UK consumers are showing enthusiasm for less familiar grape varieties, according to recent analysis by on-trade specialists CGA Strategy.

Still wine data for the end of 2011 (CGA Brand Index MAT to 26.11.11) showed classic varieties Chardonnay, Merlot and Zinfandel rosé leading an overall on-trade volume decline of 7%.

Merlot in particular appears to be losing favour, posting a 9.2% volume drop, around 23,000 cases. Meanwhile Chardonnay fell by 6.3% – around 16,000 cases – and Zinfandel volumes dropped by 10.5%, or around 9,000 cases.

Analysing this data, CGA’s Ellie Quigley observed: “This helps to highlight the trend that shows better-known varieties are at greater risk of losing favour in a competitive market, as consumers seek experience and ‘change from the norm’ from their visits to the on-trade.”

For Merlot and Chardonnay, this decline was primarily attributed to their faltering performance in the restaurant sector, despite CGA recording a 1% rise in these outlets.

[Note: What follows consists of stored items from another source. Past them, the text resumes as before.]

Calculated properties

1. OH-terminated SiO₂(101) (α-cristobalite, single silanols, 4.9 OH nm⁻²), etch step (*O)3SiF + HF(g) + iPrOH(g) → (*O)2SiF2 + *OH + CH3(CH(CH3)(OH))(g) (HF breaking the Si-O back bond, with iPrOH as the proton's relay), 1.63 nm² cell: transition-state theory on r2SCAN+rVV10 (remark: this method missed its lab check on barriers; a higher saddle may lie on the way; a lower path may exist; the products lie above the transition state) log10 of the rate constant of crossing the barrier in s⁻¹ (from the adsorbed state, 25 °C) -12.1, log10 of the rate constant of crossing the barrier in s⁻¹ (from the adsorbed state, 250 °C) -1.9, log10 of the rate constant of crossing the barrier in s⁻¹ (from the adsorbed state, 600 °C) 3.6
2. (2×1)-reconstructed Si(001) slab with the remaining surface sites capped by Cl atoms, reaction Si(SiH3)4(g) → Si(SiH3)3* + SiH3* (dissociative adsorption) at the two atoms of one dimer (bare Si and bare Si), 2.36 nm² cell: transition-state theory on HSE06-D3(BJ)//r2SCAN+rVV10 (remark: r2SCAN+rVV10 missed its lab check on barriers) log10 of the rate constant of crossing the barrier in s⁻¹ (from the adsorbed state, 400 °C) 4.9, log10 of the rate constant of crossing the barrier in s⁻¹ (from the adsorbed state, 600 °C) 6.8, log10 of the rate constant of crossing the barrier in s⁻¹ (from the adsorbed state, 800 °C) 8.1, log10 of the rate constant of crossing the barrier in s⁻¹ (from the adsorbed state, 1000 °C) 8.9
3. 2×1-reconstructed silicon (001) surface passivated with hydrogen, reaction SnCl2(g) + H* → SnHCl2* (insertion in a surface bond) at a surface Ge atom next to Si, 2.36 nm² cell: transition-state theory on HSE06-D3(BJ)//r2SCAN+rVV10 with a ωB97M-V cluster correction (remark: not checked against measurements) log10 of the rate constant of crossing the barrier in s⁻¹ (from the adsorbed state, 800 °C) 5.5, log10 of the rate constant of crossing the barrier in s⁻¹ (from the adsorbed state, 1000 °C) 6.6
SiMe3(OH) adsorbed on bare RuAl(110), molecular adsorbate, areal density 1.00 nm⁻² by rev-vdW-DF2 (remark: the same calculation in r2SCAN+rVV10 missed its lab check) => adsorbate binding energy E<sub>b</sub> (more negative = stronger binding) -0.89 eV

When CTe2 (space group Pbcn) is calculated with PBEsol+D3 (remark: doubtful), the hole conductivity effective mass (directional harmonic mean) is 0.522 mₑ.

When Pd2PtC2 (space group #5) (-4.5% (010) biaxial strain, out-of-plane dimension fixed) is calculated with HSE06 hybrid DFT, the mean density of states in a window of roughly ±0.2 eV centred on EF is 0.236 states/eV per atom, the energy relative to the unstrained structure is 79.22 meV/atom and the average in-plane stress (tensile positive) is -25.83 GPa.

When Rb2TeO2F4 (space group #87) (under uniaxial strain of -0.75% in the [100] direction) is calculated with evGW@r²SCAN, the energy at which optical absorption first reaches 10 per micrometre is 9.420 eV, the reflectance at 589 nm is 2.883 %, the refractive index at 589 nm is 1.409, the extinction coefficient at 589 nm is 0.000, the refractive index at 193 nm is 1.468 and the extinction coefficient at 193 nm is 0.000.

We ran r2SCAN meta-GGA on NaPdAu3C6N6 (space group #149) and found that its D_calc is 5.110 g/cm3, its mean nearest-neighbour distance is 1.455 Å, its a is 6.335 Å, its c-axis lattice parameter is 8.196 Å and its average Na-site bond length (6 nearest neighbors) is 2.582 Å.

When Sc2S2Se (space group #166) is calculated with r²SCAN+D3(BJ), the electron effective mass is 0.82 mₑ.

When Ti5MnRh4 (space group P4/mmm) is calculated with DFT (PBEsol), the volume is 14.1 Å³/atom.

When CaZnGe (space group #194) is calculated with PET-OMat-S (machine-learned potential), the volume is 21.8 Å³/atom.

We ran DFT (PBEsol) on ordered Ba0.75Sr0.25Mg (space group #123) (under uniaxial strain of +3% in the [001] direction) and found that its volume is 38.2 Å³/atom.

We ran DFT-LDA on Ga2SnI6 (space group #146) and found that its calculated band-gap energy is 1.80 eV.

When Pd3Ni3GeSi5 (space group P4mm) is calculated with HSEsol, the volume is 12.7 Å³/atom.

We ran DD-RSH-CAM on ordered Sn0.5Ge0.5O (space group #7) and found that its energy at which optical absorption first reaches 10 per micrometre is 3.927 eV, its reflectance at 589 nm is 17.54 %, its refractive index at 589 nm is 2.441, its extinction coefficient at 589 nm is 0.000, its refractive index at 193 nm is 1.737 and its extinction coefficient at 193 nm is 1.218.

When BeCu2SnSe4 (space group #39) is calculated with r2SCAN meta-GGA, the calculated band-gap energy is 0.00 eV.

We ran DFT (PBEsol) on Hf2Ir2Co2InSn (space group #115) (keeping the Hf2Ir2Co2ZnIn lattice) and found that its net magnetic moment μ is 0.35 μ_B/atom.

We ran r²SCAN+D3(BJ) on In3GaSe3S (space group #160) (sheared by +1.2% between the [11-20] and [0001] axes) and found that its electron effective mass is 0.13 mₑ.

When BaAl2Ga2O7 (space group P63/m) (at 3 GPa) is calculated with DFT (PBEsol), the hole conductivity effective mass (directional harmonic mean) is 2.181 mₑ.

When C20H12Cl2N4O4 (space group #9) is calculated with rVV10, the mean radius of the first coordination shell around the chlorine site is 1.747 Å.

DFT results

According to DFT-PBEsol, the band of the symmetric C-H stretch of CH2 bonded to C and N (the lower in wavenumber of 2 such; one mode per cell) at the reacting site after the step Hf(NEtMe)4 → Hf(NEtMe)3* + NEtMe* on bare Si(100), with buckled dimers (p(2×2)) (1.2 nm² cell) (remark: the product may have lower forms) has a mean length of the stretching bonds of 1.117 Å. At the r2SCAN+rVV10 level, the band of the C-H stretch of CH2 bonded to C and N (the higher in wavenumber of 2 such; one mode per cell) at the reacting site after the step O-H* + Hf(NEtMe)4 → O-Hf(NEtMe)3* + HNEtMe on amorphous SiO2 slab bearing 4.1 OH per square nanometer of surface (cell area 1.5 nm²) (remark: one small patch, and a learned potential made the glass; the product may have lower forms) shows a mean length of the stretching bonds of 1.100 Å and a Cartesian force constant between the bond's two atoms (along the bond) of 27.7 eV/Å².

{"formula": "Th2S3-type O3Ti2", "sg": "Pnma", "xc": "GGA-PBE", "E_f [eV per atom]": -2.86, "observed": "O3Ti2 (β, R-3c): formation enthalpy -1520.9 kJ/mol, or -3.1526 eV/atom (298 K)"}
{"formula": "SrBe2TeO6", "sg": "R-3", "xc": "r²SCAN", "E_f [eV per atom]": -2.32}
{"formula": "monoclinic CdF6Pd2", "sg": "P2_1/c", "xc": "r²SCAN", "E_f [eV per atom]": -1.75}
{"formula": "rhombohedral Ac4Mn3NiO12", "sg": "R-3", "xc": "HSE", "E_f [eV per atom]": -2.72}
{"formula": "Lu2SI2", "sg": "R-3m", "xc": "r²SCAN+rVV10", "E_f [eV per atom]": -1.69}
{"formula": "tetragonal Ge2Rb3Sb4Zn6", "sg": "I4/mmm", "xc": "r²SCAN+rVV10", "E_f [eV per atom]": -0.19}
{"formula": "U2O3Cl4", "sg": "C2/m", "xc": "r²SCAN+rVV10", "E_f [eV per atom]": -2.71}
{"formula": "CsCr2Cl6", "sg": "Cm", "xc": "r²SCAN+U", "E_f [eV per atom]": -1.60}
{"formula": "orthorhombic CH3B3O3", "sg": "I2_12_12_1", "xc": "GGA-PBE", "E_f [eV per atom]": -1.22}
{"formula": "rhombohedral FeO3Ti", "sg": "R3c", "xc": "r²SCAN+rVV10", "E_f [eV per atom]": -2.58, "observed": "FeO3Ti (ilmenite, R-3): formation enthalpy -1231.3 kJ/mol (298 K)"}
{"formula": "cubic Cl3PdTl", "sg": "Pm-3m", "xc": "r²SCAN+rVV10", "E_f [eV per atom]": -0.94}
{"formula": "CuAu2RhO4", "sg": "P2/m", "xc": "r²SCAN", "E_f [eV per atom]": -0.55}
DFT results

BEEF-vdW run on BaNbAs (P4/nmm), neutral Ba interstitial, 48-atom cell, from the pure elements (remark: doubtful: it includes the strain energy of another functional's geometry) finished: E_form = 2.26 eV
DFT-PBEsol run on SrMgSi (Pnma), (100) surface, 15.5 Å film finished: work function φ = 4.20 eV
Simulation summary

Be1 Mg5 S3 Te3 (space group Cm, monoclinic) / DFT (r2SCAN) / E_f: -1.22 eV per atom
Ag1 Sb1 Te2 (space group C2/m, monoclinic) / PET-OMat-S (machine-learned potential) / E_f: -0.09 eV per atom [expt.: Ag1 Sb1 Te2 (Fm-3m): formation enthalpy -44.5 kJ/mol (298 K, EMF)]
Nb1 Ni2 Rh1 (space group Pmmn, orthorhombic) / MACE-MPA-0 (machine-learned potential) / E_f: -0.37 eV per atom
ordered Pt2CuIn0.5Ga0.5 (space group I4/mmm, tetragonal) / DFT (PBEsol) / E_f: -0.41 eV per atom
Al6 Co2 Rh3 Ru1 (space group Pmm2, orthorhombic) / DFT (r2SCAN) / E_f: -0.90 eV per atom
NaSnF2Br (space group P21/m) / MS0 (remark: doubtful: it includes the strain energy of another functional's geometry) / E_f: -2.04 eV per atom
tetragonal U3Si / DFT (r2SCAN) / E_f: -0.24 eV per atom [expt.: formation enthalpy -0.239 eV/atom (298 K)]
ordered AlP0.8Sb0.2 (space group Imm2, orthorhombic) / DFT (LDA) (remark: doubtful: it includes the strain energy of another functional's geometry) / E_f: -0.49 eV per atom
KInSbH (space group R3m) / DFT (r2SCAN) / E_f: -0.38 eV per atom
Sb1 Te2 Ti2 (space group R-3m, rhombohedral) / HSE06+D3(BJ) (remark: doubtful: it includes the strain energy of another functional's geometry) / E_f: -0.63 eV per atom
Pd8AuSn2 (space group C2/m) / SOGGA (remark: doubtful: it includes the strain energy of another functional's geometry) / E_f: -0.37 eV per atom
Mo3 S10 Ta2 (space group Cm, monoclinic), free-standing 2D crystal, layer number N = 1 / r2SCAN+SOC (remark: doubtful: it includes the strain energy of another functional's geometry) / E_f: -1.06 eV per atom
B3 Ta1 Ti1 (space group Cmcm, orthorhombic) / hybrid DFT (HSE06) (remark: doubtful: it includes the strain energy of another functional's geometry) / E_f: -1.06 eV per atom
Ba2 O6 Sn1 Ti1 (space group Fm-3m, cubic) / DFT (PBEsol) / E_f: -2.81 eV per atom
Al4P3N (space group Pm-3m) / vdW-DF3-opt2 / E_f: -0.27 eV per atom
Mg1 Ni2 Si2 (space group I4/mmm, tetragonal) / DFT (PBEsol) / E_f: -0.45 eV per atom
Au1 Pd1 Sc1 Zn1 (space group F-43m, cubic) / DFT (r2SCAN) / E_f: -0.72 eV per atom
Cu1 Ga1 Ge3 (space group P3_121, trigonal) / optPBE-vdW (remark: doubtful: it includes the strain energy of another functional's geometry) / E_f: 0.18 eV per atom
Co2 O6 Pd1 Rh1 (space group R3, rhombohedral) / DFT (PBEsol) (remark: doubtful: two programs disagree under PBEsol) / E_f: -0.85 eV per atom
Ba1 Sb1 Tl1 (space group P6_3mc, hexagonal) / hybrid DFT (HSE06) (remark: doubtful: it includes the strain energy of another functional's geometry) / E_f: -0.78 eV per atom
Al3B2As5 (space group Imm2) / hybrid DFT (HSE06) / E_f: -0.26 eV per atom
ordered BaSr0.25Ca0.75Bi (space group I-42m, tetragonal) / DFT (PBEsol) / E_f: -0.76 eV per atom
Au1 Nb2 Ta3 (space group P4/mmm, tetragonal) / PET-OMAD-S (machine-learned potential) / E_f: -0.04 eV per atom
Sc3GeTe2 (space group Fddd) / hybrid DFT (HSE06) (remark: doubtful: it includes the strain energy of another functional's geometry) / E_f: -1.27 eV per atom
Al1 Co2 Sb1 Ta2 (space group I-42d, tetragonal) / hybrid DFT (HSE06) (remark: doubtful: it includes the strain energy of another functional's geometry) / E_f: -0.28 eV per atom
IrPt3B8 (space group Fmm2) / RPA@r2SCAN / E_f: 0.18 eV per atom
Cd1 Ge1 In2 N4 (space group I-42m, tetragonal) / BLYP+D3 / E_f: -0.20 eV per atom
Cl1 I1 Pb1 (space group P4/nmm, tetragonal) / DFT (PBEsol) / E_f: -1.00 eV per atom
NaMg2AlSe4 (space group I-42m) / MACE-MPA-0 (machine-learned potential) / E_f: -1.14 eV per atom
Al2 Co2 Ni1 Pt1 (space group P4mm, tetragonal) / vdW-DF2 (remark: doubtful: it includes the strain energy of another functional's geometry) / E_f: -0.37 eV per atom
ordered Hf2.5Zr0.5GaO (space group Amm2, orthorhombic) / SOGGA / E_f: -1.39 eV per atom
IrCu3Al6 (space group P3m1) / DFT (r2SCAN) / E_f: -0.45 eV per atom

However, Quigley explained: “Wine offerings are fast becoming broader as consumers look to get more out of treat-spend, with value for money reigning supreme.”

For Zinfandel rosé, the problems lie in the ailing night and social club sector, with Quigley remarking that widespread closures “create a smaller number of options for younger audiences attracted to easy-drinking rosé.” However, she did point to significant growth for the variety in restaurants, where it has seen sales increase by 19.4%.

“It will be interesting to see if this trend continues into the summer, or whether volume increases fall to younger, drinking-led outlets,” Quigley added.

In contrast to the fortunes of these varieties, CGA reported particularly strong performances from Shiraz, which saw sales grow by 7.7%, and Viognier, which leapt by 242.2%. Blended wines also performed well, with growth of 4.5%, or around 2,000 cases, over the period.

Summing up this shift, Quigley commented: “The popularity of more obscure varieties shows the increasingly broad range of wines now being stocked in outlets, as wine offerings expand and suppliers become increasingly sophisticated with their ranges.”

One Response to “Merlot out as consumers get adventurous”

  1. UK wine consumers are starting to adhere to exclusiveness of less known varieties. You’re not cool if you drink Merlot, your cool if you drink something more exclusive like Tinta Barroca or Malvasia fina… The more unpronounceable the better!